EXERCISE OBJECTIVE ->
Using the rants text, explain in one to three sentences why its final commenter believes a newly opened register belongs to whoever reaches it first.

GIVEN TEXT ->
Make your minor, lame rants about random things here!

I hate the fact that Ann Taylor and now Banana Republic are sewing security tags into the clothes. I always forget they are there, and don’t notice them until halfway through the first time I wear them. Then, of course, they annoy the heck out of me for the rest of the day.

Susan

It’s when I’m sitting on a side street waiting to get out and a vehicle is approching on the busy mainstreet from the left…and I’m waiting…and it’s approaching…and in the same movement of turning his steering wheel to the right, he flicks the turn signal on. YOU MFSOB! What do you think I was sitting here for? The view?
And these are the people who complain of others not using theirs, saying “Oh, I always turn my signal on.”

Oh and at the store. When I’m third or more back in line and waiting awhile, they open a new register and the person behind me, or just arriving at the front, dives into the open lane.
Excuse me? Have you been waiting longer than us? Your time more valuable than anyone else’s? I half-way blame the check out person. They should ask “Can I help THE NEXT IN LINE you selfish SOB?” and require some manners from these dipsticks.

Huh? It’s a new line. Who says people on pre-existing lines get first dibs? If that were the policy, there’d be a “one line only” sign, and the person at the front of that line would go to the next available register, like the line for tellers at a bank. Very rarely have I seen a retail store do this, and never at a supermarket. In all these “separate line” cases, a new line is a new line – first come, first served. You should always keep a peripheral eye out for a teller about to open a lane.

SUPPLIED DATA ->

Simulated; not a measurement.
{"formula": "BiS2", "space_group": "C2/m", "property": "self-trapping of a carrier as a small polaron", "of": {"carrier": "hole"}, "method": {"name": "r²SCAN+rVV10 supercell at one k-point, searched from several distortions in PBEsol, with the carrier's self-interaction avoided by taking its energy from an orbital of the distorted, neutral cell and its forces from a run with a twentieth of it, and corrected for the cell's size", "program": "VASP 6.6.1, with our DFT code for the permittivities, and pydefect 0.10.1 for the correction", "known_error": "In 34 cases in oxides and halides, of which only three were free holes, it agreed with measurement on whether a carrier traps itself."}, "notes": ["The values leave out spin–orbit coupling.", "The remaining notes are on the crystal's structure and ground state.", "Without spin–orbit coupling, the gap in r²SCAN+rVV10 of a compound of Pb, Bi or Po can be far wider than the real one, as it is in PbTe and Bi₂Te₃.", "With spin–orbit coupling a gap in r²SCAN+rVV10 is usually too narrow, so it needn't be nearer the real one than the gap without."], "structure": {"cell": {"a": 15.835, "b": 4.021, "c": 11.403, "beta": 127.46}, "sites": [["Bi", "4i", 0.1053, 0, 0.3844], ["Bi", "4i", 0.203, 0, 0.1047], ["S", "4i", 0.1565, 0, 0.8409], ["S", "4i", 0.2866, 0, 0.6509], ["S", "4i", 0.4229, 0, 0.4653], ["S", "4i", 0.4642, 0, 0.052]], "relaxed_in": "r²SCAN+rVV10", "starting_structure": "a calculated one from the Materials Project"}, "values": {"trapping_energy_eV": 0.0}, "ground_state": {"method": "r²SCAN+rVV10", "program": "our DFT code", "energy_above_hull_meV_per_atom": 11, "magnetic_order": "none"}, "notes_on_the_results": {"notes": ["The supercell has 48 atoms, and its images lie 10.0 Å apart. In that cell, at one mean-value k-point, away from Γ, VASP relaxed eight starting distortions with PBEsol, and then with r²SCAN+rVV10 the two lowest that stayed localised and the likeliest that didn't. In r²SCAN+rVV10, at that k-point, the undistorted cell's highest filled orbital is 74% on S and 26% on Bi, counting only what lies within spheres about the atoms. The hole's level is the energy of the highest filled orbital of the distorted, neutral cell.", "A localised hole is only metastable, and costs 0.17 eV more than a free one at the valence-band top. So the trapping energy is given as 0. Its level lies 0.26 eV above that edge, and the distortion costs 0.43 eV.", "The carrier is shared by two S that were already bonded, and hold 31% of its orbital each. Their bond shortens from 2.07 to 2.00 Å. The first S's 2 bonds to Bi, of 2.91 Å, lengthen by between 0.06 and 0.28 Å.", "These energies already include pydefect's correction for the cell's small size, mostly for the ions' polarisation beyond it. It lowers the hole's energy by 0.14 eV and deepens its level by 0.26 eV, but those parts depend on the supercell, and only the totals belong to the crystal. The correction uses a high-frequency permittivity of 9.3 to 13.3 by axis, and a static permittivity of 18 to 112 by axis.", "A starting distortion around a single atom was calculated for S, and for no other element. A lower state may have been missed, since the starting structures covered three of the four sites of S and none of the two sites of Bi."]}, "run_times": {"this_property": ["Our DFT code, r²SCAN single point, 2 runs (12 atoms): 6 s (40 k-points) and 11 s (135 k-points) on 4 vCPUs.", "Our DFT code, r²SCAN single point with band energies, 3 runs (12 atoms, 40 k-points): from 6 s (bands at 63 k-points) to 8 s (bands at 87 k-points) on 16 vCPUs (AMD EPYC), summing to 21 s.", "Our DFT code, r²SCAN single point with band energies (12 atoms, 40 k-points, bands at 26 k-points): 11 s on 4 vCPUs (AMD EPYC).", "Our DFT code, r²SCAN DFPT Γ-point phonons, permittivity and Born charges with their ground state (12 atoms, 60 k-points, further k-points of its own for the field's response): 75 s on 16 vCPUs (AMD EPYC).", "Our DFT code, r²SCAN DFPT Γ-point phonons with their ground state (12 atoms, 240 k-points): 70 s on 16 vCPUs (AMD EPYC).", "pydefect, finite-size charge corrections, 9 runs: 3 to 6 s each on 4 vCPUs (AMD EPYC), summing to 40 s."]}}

TASK RESPONSE ->
If people already waiting were meant to get priority, the store would post a "one line only" sign and send the person at the front of that line to the next available register, as with bank tellers. Retail stores rarely do this, and supermarkets never do. So in these separate-line cases a new line is a new line: first come, first served.